Race With the Devil
The 1975 film "Race With the Devil" begins innocently enough. Two couples on vacation in an RV decide to take a turn on a dirt road to spend the night away from the bustle. They park their rocking vehicle out in the wilds of south central Texas. They inspect the beauty of the desolate land, have a candle-lit dinner and a glass of wine, and toast the first night of a needed vacation. The sun sets and a full moon rises. But a funny thing happens.
Across the river they hear an eerie howl and suddenly, a mysterious bonfire roars to life. They grab a pair of binoculars and notice a group of people in black robes dancing around this huge fire. There's weird chanting, a man in a mask with a sword, and nude women at his feet. The dancing becomes more intense, and a woman is stabbed to death in an apparent sacrifice. At that moment, the wife of one of the stunned men turns on the RV light and screams at her husband to come inside. The Satanic cult realizes they are not alone, and furiously charge across the river. Thus begins one long and very creepy chase across the back roads of a Texas landscape.
We've been here before, whether it be with a cannibalistic family in "The Texas Chainsaw Massacre" or Georgia hillbillies in "Deliverance." The setup is usually the same - a group of innocents, semi-lost, encountering horrid miscreants without a shred of help anywhere in sight. I don't think "Race With the Devil" is as good as either of the two previous films mentioned, but I will say in all honesty this flick scared me as a child.
"Race With the Devil" taps a primal fear we have of being stranded in unknown lands pursued by people with murderous intentions. The inspirations for this little 1975 horror opus are many, as Satan was quite the villain back in the late 1960s and early 1970s. Where to begin? Perhaps Roman Polanski's "Rosemary's Baby," one of the most chilling films ever made. And then you have "The Exorcist," "The Devil's Rain" and such TV flicks as "Crowhaven Farm." Which brings us to "Race With the Devil," where you have robed Lucifer hippies clawing at an agonizingly slow RV rolling for the nearest stretch of cement.
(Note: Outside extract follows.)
First-principles data

When FeAsTe [P2₁/c, monoclinic] is calculated with HSE06, the formation enthalpy is 0.00 eV/atom. When BaBi3 [Pm-3m] is calculated with PET-OMAD-S (machine-learned potential), the formation enthalpy is -0.53 eV/atom. When SrAg₅Al₇ [Imm2, orthorhombic] is calculated with r2SCAN, the formation enthalpy is -0.15 eV/atom. When Ti6BSb2 [P-62m] is calculated with TM (remark: doubtful: it includes the strain energy of another functional's geometry), the formation enthalpy is -0.63 eV/atom. We ran PBEsol+SOC on Ir₄Al₃Sn₃ [P2/m, monoclinic] (remark: doubtful: it includes the strain energy of another functional's geometry) and found that its formation enthalpy is -0.42 eV/atom. We ran r2SCAN on Cu₂HgSiS₃Se [Cm, monoclinic] and found that its formation enthalpy is -0.47 eV/atom. When W₂RuPt [I4/mmm, tetragonal] is calculated with PBEsol, the formation enthalpy is -0.18 eV/atom. We ran r2SCAN+SOC on GaAl₄P₂As₃ [R3m, rhombohedral] and found that its formation enthalpy is -0.63 eV/atom. We ran r2SCAN+rVV10+SOC on Y₃PSb₂ [I4/mmm, tetragonal] (remark: doubtful: it includes the strain energy of another functional's geometry) and found that its formation enthalpy is -1.52 eV/atom. When Nb₂Co₅Ir [I4/mmm, tetragonal] is calculated with PET-OMat-S (machine-learned potential), the formation enthalpy is -0.22 eV/atom. We ran LDA on CdGa4O7 [C2/c] (remark: doubtful: it includes the strain energy of another functional's geometry) and found that its formation enthalpy is -2.04 eV/atom. We ran r2SCAN on ordered ZrTe₀.₅Se₀.₅ [Amm2, orthorhombic] and found that its formation enthalpy is -1.17 eV/atom.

Peter Fonda and Warren Oates do their best to fight off this beer-bellied horde (I suppose with the exception of the occasional dancing, they get little exercise), using everything from vacuum cleaners to ski poles to hold off the possessed crew.
For a kid growing up in the suburbs of Texas (that would be me), Satanic cults existed out there, and they were waiting in the dark. Out there is an uneducated wilderness, and it's scary. To this day, I have moments of fear when camping alone, remembering that cult from "Race With the Devil." As our society grows each day into an urban setting with farming communities disappearing, what is rural becomes alien and evil. It's out there man! Who knows what shenanigans they're up to!
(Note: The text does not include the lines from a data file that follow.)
crystal  space group  theory  remark  highest optical phonon frequency at Γ [cm⁻¹]
Pb2GeSe3  P-3m1  PBE  without LO-TO splitting  160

formula	symmetry	case	functional	result	expt.
tetragonal Mo₃RuV₄	P4/mmm	-	PBEsol	DOS near EF (about ±0.2 eV) 0.628 states/eV per atom	-
TaVPt8	Cmmm	on the lattice of ZrTaPt8	r2SCAN	average distance from each atom to its closest neighbor 2.769 Å; average of the 12 shortest interatomic distances from the V site 2.768 Å	-
hexagonal Fe₃GeTe₂	P6₃/mmc	-	OFR2	DOS near EF (about ±0.4 eV) 0.597 states/eV per atom; spin polarization P close to the Fermi level -0.92 %; largest on-site spin moment 2.632 μ_B	ordered moment 1.625 μB (for Fe, saturation moment per Fe at 0 K)
CsYMnCl6	P-31m	-	HSE06	largest on-site spin moment 4.584 μ_B; E − E(P312 ordering) 81.11 meV atom⁻¹	-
r²SCAN+D3(BJ) gives Ta6TeS3 (space group Amm2) (remark: doubtful) an energy of mixing from Ta3Te2 and Ta3S2 in the I4/mmm structure of 0.795 meV/atom.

amorphous phase of In-Ga-Zn-O with 1:3:2 cation stoichiometry, O atom (bonded to 1 Ga and 2 Zn at 1.83 to 1.95 Å), defect-free, melt-quenched sample 5
functional: r²SCAN
remark: such values missed their lab check; a learned potential made the glass
quadrupole coupling C_Q of ¹⁷O: 5.27 MHz
field-gradient asymmetry η: 0.47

The Texas-born Jack Starrett directed this little drive-in horror/action hybrid, and he really didn't create much else. A few episodes of "Hill Street Blues," a couple of other B-movie excursions. He's probably best known as the tough cop with a billy club who drives Sylvester Stallone over the edge in "First Blood." He sadly passed on in 1989. Starrett has a funny cameo in Race With the Devil as a nosy gas station attendant.
Warren Oates, the greatest character actor in motion picture history, stars as the unlucky sod who makes the fateful choice to camp in the Texas boonies. He was really too good to be starring in this fare, but he does deliver the best line when the sheriff mentions a local hippie cult that kills cats. With a straight face, Oates replies, "Well, I guess they ran out of cats." By most accounts Oates tilted beers with film director Sam Peckinpah while they made such films as "The Wild Bunch" and "Bring Me the Head of Alfredo Garcia." A huge Warren Oates cult has grown since his death in 1983, and this film is as good as any learn the greatness of this brilliant actor.
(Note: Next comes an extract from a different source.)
Calculated properties

Crystal	Space group	Functional	Result
C15H19NO3S	P-1	r2SCAN+rVV10	nearest-neighbour bond length d(H–N) 1.02 Å; nearest-neighbour bond length d(C–H) 1.08 Å; nearest-neighbour bond length d(C–O) 1.21 Å; nearest-neighbour C–C distance 1.39 Å; nearest-neighbour bond length d(C–N) 1.46 Å; nearest-neighbour bond length d(C–S) 1.80 Å
RbNiPdF6	C2	r2SCAN+U	nearest-neighbour bond length d(Ni–F) 1.96 Å; nearest-neighbour bond length d(Pd–F) 1.97 Å; nearest-neighbour bond length d(Rb–F) 2.76 Å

In "Race With the Devil," Peter Fonda has a good time shaking martinis while firing shotguns at hillbilly Satanists. And you even have "Hotlips" Loretta Swit as a perplexed wife. She likes to scream a lot and wear colorful bathrobes.
I suppose we could obsess over the stupid decisions our protagonists make before Satan closes in on the RV. We could laugh at the dialog as they marvel over the newfangled microwave and color TV. We could even snicker as by the end of "Race With the Devil," the trashed RV resembles Steve Martin's and John Candy's car in "Planes, Trains and Automobiles." But our laughs are uneasy. When we travel to unknown lands, we are terrified of being preyed upon. In "Race With the Devil," these country folks are out there man, creepy and evil. Part horror, car chase and action, this film is one of the greatest drive-in flicks ever made.